**ACTIVITY:** Line by line, restate the listing below without any change.

**INFORMATION SHOWN:**
Sr3V2O8 is a wide-gap material with a band gap of 3.75 eV. How wide is the band gap in Lu0.5Pr0.5VO4? It's about 3.21 eV. NaBiMo1.5W0.5O8 exhibits a band gap of about 3.13 eV. The valence and conduction bands of KBa2Ta3O10 are separated by 3.5 eV.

The band gap is 8.3 eV in BaBrF, against 2.74 eV in RbGeBr₃.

Measured properties

composition & method & linear thermal expansion coefficient [10⁻⁶/K] \\
\hline
UAl3 (Pm-3m, AuCu3 type, from lattice parameter versus temperature, 298 to 573 K) & experiment & 17 \\
Ti (α, random orientation, 1143 K) & experiment & 12 \\
Cu (polycrystal, 273 to 773 K) & experiment & 18 \\
NaIO4 (I41/a, powder, scheelite, in the basal plane, 303 K) & experiment & 38 \\
Mn (complex cubic, 293 to 373 K) & experiment & 23 \\
Al2SiO5 (sillimanite, natural sample, along c, 298 to 1273 K) & experiment & 4.7 \\
Al (polycrystal, rolled) & experiment & 23 \\
AlN (P63mc, ceramic, wurtzite, hot-pressed, 300 to 873 K) & experiment & 4.8 \\
SiO2 (amorphous, fused silica) & experiment & 0.4 \\
Be (hcp, 293 to 313 K) & experiment & 12 \\
Tc (P63/mmc, hcp, along c, 150 to 298 K) & experiment & 7.1 \\
BeO (ceramic, α, hexagonal, 99.5% pure, bulk density 2.90 g/cm3, 298 to 1073 K) & experiment & 8.5 \\
BaB2O4 (β, along c, 298 to 1173 K) & experiment & 36 \\
Si (293 to 673 K) & experiment & 3.2 \\
ZrMo2O8 (trigonal, along c, 298 to 973 K) & experiment & 54 \\
NiSeO4 (from polynomial fit up to 500 C, along a, 273 K) & experiment & 3.6 \\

Bi6Cu2Se3.8Cl0.2O6 (powder, FTIR absorption edge) | experimental | optical gap 0.5 eV
Si (amorphous, film, rf-sputtered, thin-film analyzer) | experimental | optical gap 1.2 eV
ZnO (film, as-grown by PLD, high carrier concentration, transmittance, 298 K) | experimental | optical gap 3.6 eV
SnS (film, orthorhombic, direct allowed Tauc fit, source temperature 550 C, optical absorption) | experimental | optical gap 1.2 eV
Ag3SI (β, annealed, photoacoustic spectroscopy, 298 K) | experimental | optical gap 1.1 eV
SrTaO2N (powder, perovskite, from absorption onset wavelength, diffuse reflectance) | experimental | optical gap 2.1 eV
Zn0.91Co0.09O (P63mc, film, wurtzite, direct, transmittance spectrum fit) | experimental | optical gap 3.1 eV
C (Fd-3m, film, diamond, absorption edge, CVD film 0.8 um thick, optical transmission) | experimental | optical gap 5.5 eV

**OUTPUT BELOW:**
Sr3V2O8 is a wide-gap material with a band gap of 3.75 eV. How wide is the band gap in Lu0.5Pr0.5VO4? It's about 3.21 eV. NaBiMo1.5W0.5O8 exhibits a band gap of about 3.13 eV. The valence and conduction bands of KBa2Ta3O10 are separated by 3.5 eV.

The band gap is 8.3 eV in BaBrF, against 2.74 eV in RbGeBr₃.

Measured properties

composition & method & linear thermal expansion coefficient [10⁻⁶/K] \\
\hline
UAl3 (Pm-3m, AuCu3 type, from lattice parameter versus temperature, 298 to 573 K) & experiment & 17 \\
Ti (α, random orientation, 1143 K) & experiment & 12 \\
Cu (polycrystal, 273 to 773 K) & experiment & 18 \\
NaIO4 (I41/a, powder, scheelite, in the basal plane, 303 K) & experiment & 38 \\
Mn (complex cubic, 293 to 373 K) & experiment & 23 \\
Al2SiO5 (sillimanite, natural sample, along c, 298 to 1273 K) & experiment & 4.7 \\
Al (polycrystal, rolled) & experiment & 23 \\
AlN (P63mc, ceramic, wurtzite, hot-pressed, 300 to 873 K) & experiment & 4.8 \\
SiO2 (amorphous, fused silica) & experiment & 0.4 \\
Be (hcp, 293 to 313 K) & experiment & 12 \\
Tc (P63/mmc, hcp, along c, 150 to 298 K) & experiment & 7.1 \\
BeO (ceramic, α, hexagonal, 99.5% pure, bulk density 2.90 g/cm3, 298 to 1073 K) & experiment & 8.5 \\
BaB2O4 (β, along c, 298 to 1173 K) & experiment & 36 \\
Si (293 to 673 K) & experiment & 3.2 \\
ZrMo2O8 (trigonal, along c, 298 to 973 K) & experiment & 54 \\
NiSeO4 (from polynomial fit up to 500 C, along a, 273 K) & experiment & 3.6 \\

Bi6Cu2Se3.8Cl0.2O6 (powder, FTIR absorption edge) | experimental | optical gap 0.5 eV
Si (amorphous, film, rf-sputtered, thin-film analyzer) | experimental | optical gap 1.2 eV
ZnO (film, as-grown by PLD, high carrier concentration, transmittance, 298 K) | experimental | optical gap 3.6 eV
SnS (film, orthorhombic, direct allowed Tauc fit, source temperature 550 C, optical absorption) | experimental | optical gap 1.2 eV
Ag3SI (β, annealed, photoacoustic spectroscopy, 298 K) | experimental | optical gap 1.1 eV
SrTaO2N (powder, perovskite, from absorption onset wavelength, diffuse reflectance) | experimental | optical gap 2.1 eV
Zn0.91Co0.09O (P63mc, film, wurtzite, direct, transmittance spectrum fit) | experimental | optical gap 3.1 eV
C (Fd-3m, film, diamond, absorption edge, CVD film 0.8 um thick, optical transmission) | experimental | optical gap 5.5 eV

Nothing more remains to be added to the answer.